What is block printing?
Block printing is an ancient art form that uses hand-carved wooden blocks to imprint designs onto fabric or paper.
The History of Block Printing
The history of block print is woven through the tapestry of many different cultures, from ancient Egypt to Rome, however, most historians point to China as the origin of this art. The first and oldest evidence of block printing dates back to May 11th of the year 868, when the “Diamond Sutra” was printed in Dunhuang, China. This sixteen foot long scroll is not only an important Buddhist text, but it also happens to be the oldest printed book in human existence.

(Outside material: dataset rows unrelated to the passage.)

half-Heusler MgNiBi in F-43m, (110) surface, ending in MgNiBi over MgNiBi
functional: DFT (r2SCAN)
tensile surface stress averaged over directions: 0.9 N/m

Ca2W2N5 in C2/m, dilute Ag solute
functional: DFT (r2SCAN)
remark: it replaces Ca
heat of solution at saturation: 0.68 eV
change of volume: -1.1 Å³ per solute atom

CuAlTeSe in No. 9, Se vacancy defect
functional: r²SCAN with HSE06 band edges
zero phonon line (hole capture at charge -1): 1.18 eV
relaxation energy (hole capture at charge -1): 0.16 eV
mean phonon energy (hole capture at charge -1): 25 meV
lower bound on the Huang Rhys factor (hole capture at charge -1): 6.3
classical barrier to nonradiative capture (hole capture at charge -1): 1.67 eV
emission peak if radiative (hole capture at charge -1): 1.02 eV

okayamalite (Ca2SiB2O7), B vacancy defect
functional: r²SCAN with HSE06 band edges
remark: further charges may be stable
emission width at 300 K (hole capture at charge -3): 0.73 eV

YMo0.25Mn0.75B4 in No. 55, disordered solid solution
functional: DFT (r2SCAN)
volume: 9.9 Å³ per atom

stannite-type Cu2CdSiTe4(001), top layer a half layer of Cu, then 2 Te
functional: r²SCAN+rVV10
calculated gap at face: 0.75 eV

BaAgSeF in No. 129, F vacancy defect
functional: r²SCAN with HSE06 band edges
emission width at 300 K (hole capture at charge 0): 0.38 eV

KNdS2 in R-3m, Nd on K's site
functional: hybrid DFT (HSE06)
remark: further charges may be stable; 4f levels left out
transition level above valence band (+2/+1): 2.90 eV
transition level below conduction band (+2/+1): 0.23 eV
transition level above valence band (+1/0): 3.07 eV
transition level below conduction band (+1/0): 0.06 eV

paralaurionite (lead chloride hydroxide), O vacancy defect
functional: r²SCAN+rVV10 with HSE06 band edges
remark: further charges may be stable
transition level above valence band (+2/0): 1.54 eV
transition level below conduction band (+2/0): 2.24 eV

TaNbS4 in Pm
functional: r²SCAN+rVV10
formation energy: -1.22 eV per atom

trihafnium tetranitride in No. 12, Si on the N site, 4i site at (0.15, 0, 0.34), under the growth conditions most favorable for the defect
functional: r²SCAN with HSE06 band edges
remark: further charges may be stable
formation energy with Fermi level at valence band top (charge +3): -1.26 eV
formation energy with Fermi level at valence band top (charge +2): 0.53 eV
formation energy with Fermi level at valence band top (charge +1): 2.32 eV
formation energy with Fermi level at valence band top (charge 0): 4.20 eV

diantimony trisulfide in No. 2, P on the S site, 2i site at (0.28, 0.43, 0.61)
functional: r²SCAN+rVV10 with HSE06 band edges
zero phonon line (electron capture at charge 0): 1.46 eV
relaxation energy (electron capture at charge 0): 0.52 eV
mean phonon energy (electron capture at charge 0): 20 meV
classical barrier to nonradiative capture (electron capture at charge 0): 0.43 eV
emission peak if radiative (electron capture at charge 0): 0.94 eV
emission width at 300 K (electron capture at charge 0): 0.40 eV

Ba2SrSeO6 in No. 225, N on the O site
functional: r²SCAN with HSE06 band edges
remark: further charges may be stable
transition level above valence band (+2/0): 1.41 eV
transition level below conduction band (+2/0): 3.15 eV
transition level above valence band (0/-1): 2.29 eV
transition level below conduction band (0/-1): 2.27 eV

CaRhIn(001) in No. 62, top layer Ca, then Rh
functional: DFT (r2SCAN)
surface energy: 1.11 J/m²

MgCd2S3 in Cmc21, (310) surface, ending in MgCd2S3 over MgCd2S3
functional: DFT (r2SCAN)
outer atoms move out from slab middle (S): 0.14 Å
outer atoms move out from slab middle (Cd): -0.55 Å
outer atoms move out from slab middle (Mg): -0.49 Å

CaAlB3O7(201) in No. 67, top layer O, then 2 B, a half layer of Ca, 2 O and 2 O, from the bulk band edges
functional: hybrid DFT (HSE06)
ionization potential: 7.50 eV

elemental silicon-I, Sn–F defect pair (Sn(Si)–F(i))
functional: DFT (r2SCAN)
metastable transition level above valence band (+1/0): 0.71 eV
metastable transition level above valence band (0/-1): 0.19 eV

Y5SbTe5(101) in No. 12, top layer Y5SbTe5, then Y5SbTe5
functional: r²SCAN+rVV10
surface energy: 0.60 J/m²

OsSbS(010) in No. 14, top layer SbS, then Os
functional: DFT (r2SCAN)
surface energy: 1.23 J/m²

Sr3Al2NbO9(0001) in No. 164, top layer a half layer of Nb, then SrO3
functional: DFT (r2SCAN)
work function: 7.35 eV

RbAuUSe3(011) in No. 63, top layer Au, then Se
functional: r²SCAN+rVV10
tensile surface stress averaged over directions: 0.2 N/m

UMoC2 in Pnma, (100) surface, ending in UMo over C
functional: DFT (r2SCAN)
tensile surface stress averaged over directions: 0.6 N/m

SrCaZn2F8(112) in No. 82, top layer F, then F and F, from the bulk band edges
functional: DFT (r2SCAN)
ionization potential: 8.95 eV

YNiSb in No. 216, electron self-trapping
functional: DFT (r2SCAN)
remark: no self-trapped carrier was found
trapping energy: 0.00 eV

Nb5GaSb2(110) in No. 140, top layer 2 Nb, then Sb
functional: DFT (r2SCAN)
work function: 3.93 eV

ordered CaIn4.5Ga0.5(100) in No. 123, top layer a half layer of In, then Ca2In3Ga
functional: DFT (r2SCAN)
mean surface energy: 0.52 J/m²
mean tensile surface stress averaged over directions: 0.5 N/m

Tb3CuSiSe7 in No. 173, F on the Se site, 6c site (0.1, 0.58, 0.74), most favorable growth conditions for this defect
functional: r²SCAN with HSE06 band edges
formation energy with Fermi level at valence band top (charge +1): 0.23 eV
formation energy with Fermi level at valence band top (charge -1): 3.72 eV
formation energy with Fermi level at valence band top (charge -2): 6.43 eV
formation energy with Fermi level at valence band top (charge -3): 8.68 eV

ordered Ga0.875Al0.125P in No. 216, O on the P site, reduced coordinates (0.38, 0.38, 0.38), position 16e
functional: r²SCAN with HSE06 band edges
zero phonon line (hole capture at charge 0): 1.17 eV
relaxation energy (hole capture at charge 0): 0.22 eV
mean phonon energy (hole capture at charge 0): 42 meV
classical barrier to nonradiative capture (hole capture at charge 0): 1.01 eV
emission peak if radiative (hole capture at charge 0): 0.94 eV
emission width at 300 K (hole capture at charge 0): 0.28 eV

Sc2SbSe(001) in No. 59, top layer Se, then 2 Sc
functional: DFT (r2SCAN)
work function: 3.65 eV

hafnium molybdate(0001) in No. 164, top layer O, then Mo
functional: r²SCAN+rVV10
surface energy: 0.25 J/m²

BST 50/50(101) in No. 123, top layer a half layer of SrO, then TiO2, from the bulk band edges
functional: DFT (r2SCAN)
ionization potential: 5.47 eV

silver zinc iodide(110) in No. 31, top layer I, then AgI, from the bulk band edges
functional: hybrid DFT (HSE06)
ionization potential: 6.56 eV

The art of block printing is thought to have spread from China to other parts of Asia, resulting in such international art forms as Tibetan prayer flags, Indonesian batik fabrics, and the world renowned Indian block print textiles that we carry at Mexicali Blues.
Jaipur, The Paris of India
The capital of Rajasthan, Jaipur is home to over 3 million people and some of the most beautiful block print textiles in the world. Otherwise known as the “Island of Glory” this walled city is full of extravagant architecture, surrounded by an expansive desert and famous for its handmade handicrafts. The art of block printing is passed down from generation to generation and, as such, has been preserved throughout the centuries. Block printing has become synonymous with the Indian state of Rajasthan and continues to support countless families and communities throughout the region while gaining international acclaim in the fashion world.
Indian Block Print
Mexicali owners Pete and Kim are lucky enough to have visited the farms, fields, workshops, and communities where each of our block print fabrics are made. There, they met the artisans, farmers, designers, and community members who help keep this tradition alive. Whereas many manufacturers have mechanized this process, our Indian block print textiles are made by hand, in fact by many hands, from start to finish. From seed to tapestry, the Indian block print process, a true organic art form.
First, cotton is grown, picked, and processed, then woven or loomed into long bolts of fabric. It is then soaked, boiled, beat with sticks, and hung to dry on large bamboo racks. This hands-on process naturally shrinks and purifies the cotton, not to mention employing countless farmers, pickers, loomers, weavers, and laborers. Imagine endless lengths of white cotton billowing in the wind, drying in the desert sunshine, surrounded by the cotton fields from which they came.
Next, a piece of hardwood, usually teak, sheesham, or mango, is carved into a wooden block. Artisans dedicate their entire lives to this practice, and their art as well as the art of their ancestors surrounds them, immortalized in the wooden blocks and the fabrics that they dye.
Plant Based Dyes
The next step takes place in a studio where artists boil and mix plant-based dyes, with tree sap, and metallic salts called mordants that help the color adhere to the fabric. The wooden block is then dipped into this colorful concoction and hand stamped onto the fabric. Designs can be overlaid to create different patterns and color combinations, the possibilities are literally endless. The fabric is then hung to dry in the sun to set the colors into the cotton. Some colors change with sun exposure, for example the dye that makes our bright blue colors comes from a pink berry. After drying in the sun it changes to a blue hue, and the colors of the finished product vary depending on the weather. The result is a one of a kind textile that celebrates the tradition and culture of Rajasthan.